Sat, Jun 22, 2024

The official Financial Regulation Journal of SAIFM

SAIFM Regulatory Summit, 2019

Back to the future: the impact of technology on regulation and the new emphasis on conduct and governance

The SAIFM’s annual regulatory summit provides the financial markets and financial services sector with an annual update on the latest regulatory developments, some of which are still in the developmental stage. Awareness of proposed regulatory initiatives however, are essential for practitioners to prepare for meaningful dialogue with regulators. The 6th Regulatory Summit will not disappoint and cutting-edge discussions will take place with regulators and colleagues.

The impact of technological innovations on the financial services sectors are increasingly attracting the attention of regulators across the globe – also in South Africa. The International Organisation of Securities Commissions (IOSCO) released a consultation paper on 28 May 2019 which identifies risks and regulatory considerations associated with the trading of crypto assets on crypto asset trading platforms. Increasingly a coherent international approach to the regulation of crypto assets will be followed. South Africa has been at the forefront of developments with regard to the regulation of Fintech and crypto assets by the establishment of a Financial Technology (Fintech) division at the SA Reserve Bank that focuses on crypto currencies, innovation facilitators (innovation hubs, regulatory sandboxes and accelerators) and distributed ledger (blockchain) technology pertaining to wholesale payment system functions.

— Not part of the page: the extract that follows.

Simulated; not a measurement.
{"formula": "MgIn4GeSe8", "space_group": "R3m", "property": "band gap", "method": {"name": "HSE06, without phonons or spin–orbit coupling, but for the values that name the coupling", "program": "dft", "known_error": "In our tests HSE06 closed several narrow gaps, of up to 0.3 eV, and an optical one of 0.75 eV. A zero can also be false where the real crystal has a lower symmetry."}, "notes": ["The calculation keeps the crystal's symmetry, so it could miss a gap that needs orbitals or charges to order, or atoms to pair.", "The change that spin–orbit coupling makes to the gap is from HSE06 made self-consistent with it."], "structure": {"cell": {"a": 8.076, "c": 19.335}, "sites": [["Mg", "3a", 0, 0, 0], ["In", "3a", 0, 0, 0.2367], ["In", "9b", 0.1701, 0.8299, 0.4534], ["Ge", "3a", 0, 0, 0.6272], ["Se", "3a", 0, 0, 0.3763], ["Se", "3a", 0, 0, 0.866], ["Se", "9b", 0.1592, 0.8408, 0.7086], ["Se", "9b", 0.179, 0.821, 0.2022]], "relaxed_in": "r²SCAN+rVV10", "starting_structure": "a calculated one from the Alexandria database"}, "values": {"band_gap_eV": 0.0, "band_gap_with_spin_orbit_eV": 0.0}, "ground_state": {"method": "r²SCAN+rVV10", "program": "dft", "energy_above_hull_meV_per_atom": 54, "band_gap_eV": 0.0, "magnetic_order": "none"}, "notes_on_the_results": {"notes": ["The valence and conduction bands overlap, by at least 0.15 eV.", "With the coupling, the valence and conduction bands overlap, by at least 0.16 eV."]}, "run_times": {"this_property": ["HSE06 single point with band energies (14 atoms, 50 k-points, bands at 3 k-points): 65 s on 16 vCPUs (AMD EPYC).", "r²SCAN+SOC single point with band energies (14 atoms, 80 k-points, with a search for the band edges over many further k-points): 27 s on 16 vCPUs (AMD EPYC).", "HSE06+SOC single point with band energies (14 atoms, 50 k-points, bands at 2 k-points): 7.8 min on 32 vCPUs (AMD EPYC).", "r²SCAN single point (14 atoms, 3×3×3 k-mesh): 9 s on 4 vCPUs (AMD EPYC).", "r²SCAN single point (14 atoms, 7×7×7 k-mesh): 17 s on 16 vCPUs (AMD EPYC).", "r²SCAN single point with band energies, 2 runs (14 atoms, 5×5×5 k-mesh): 16 s (bands at 91 k-points) and 32 s (bands at 248 k-points) on 16 vCPUs (AMD EPYC).", "r²SCAN single point with band energies, 2 runs (14 atoms, 5×5×5 k-mesh): 28 s (bands at 15 k-points) and 30 s (bands at 18 k-points) on 4 vCPUs (AMD EPYC).", "Together these used 4.9 vCPU-hours."]}}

Rapid technological advances in the regulatory field have served to facilitate swifter and more effective compliance with regulatory requirements. Given the emphasis on data accumulation, dissemination and reporting by regulators, the scope for technological solutions can only increase. The extent to which this is happening globally and in South Africa, will be explored.

The South African capital market is going through an unprecedented phase of regulatory developments to ensure compliance with international requirements. Some of the initiatives are still in the consultation phase. An update on the most relevant issues for financial market practitioners will be provided, including Securities Financing Transactions (draft conduct standards); the proposed regulatory regime for financial benchmarks; the proposed short-selling reporting framework; the equivalence framework for external market infrastructures; a standard on a recovery and resolution plan; margin requirements for non-centrally cleared derivative transactions; exemptions of external market infrastructures; reporting obligations to a trade repository; and the code of conduct for OTC derivatives providers.

Another cutting-edge issue which has been gaining prominence – globally as well as locally – is the importance of sustainability in the financial markets. IOSCO released a statement in January 2019 regarding the desirability of disclosing Environmental, Social and Governance matters (ESG) as such matters could have a material short-term and long-term impact on the risks and returns for investors and on their voting decisions.  Investors are increasingly demanding reliable information on ESG matters as part of their long-term investment strategies. Securities regulators have an important role to play to ensure transparency with regard to ESG matters, as investors need such information to make informed investment decisions. It is also important that debt and instrument issuers disclose their governance and oversight of material ESG-related risks. In South Africa the JSE offers the FTSE/JSE Responsible Investment Index and the FTSE/JSE Responsible Investment Top 30 Index. Ratings are conferred by FTSE Russell, the JSE’s index partner, which assesses qualifying companies in respect of ESG issues. This afford investors the opportunity to gain an understanding of companies’ ESG exposures and their management thereof.

Governance and regulatory issues are also important for rating agencies in the process of forming an opinion about the credit worthiness and thus sustainability of a particular issuer or debt issue. Rating agencies provide various ratings products such as credit ratings on issuers of debt and on individual debt issues to the market. An opinion is thus formulated on the general credit worthiness of a particular issuer, debt issue or other financial obligation, based on relevant risk factors and by assigning a rating based on a common framework. The extent to which regulatory and governance factors, which could form part of the business or financial risk profile, could influence the outcome of a rating assigned, will be discussed.

Governance and risk management is increasingly in the spotlight due to the potential impact that failures in these crucial areas may have on the integrity and stability of the financial markets. The summit will conclude by looking at the need to strengthen governance and develop clear frameworks to identify, measure, manage and disclose risks – particularly with regard to the financial markets.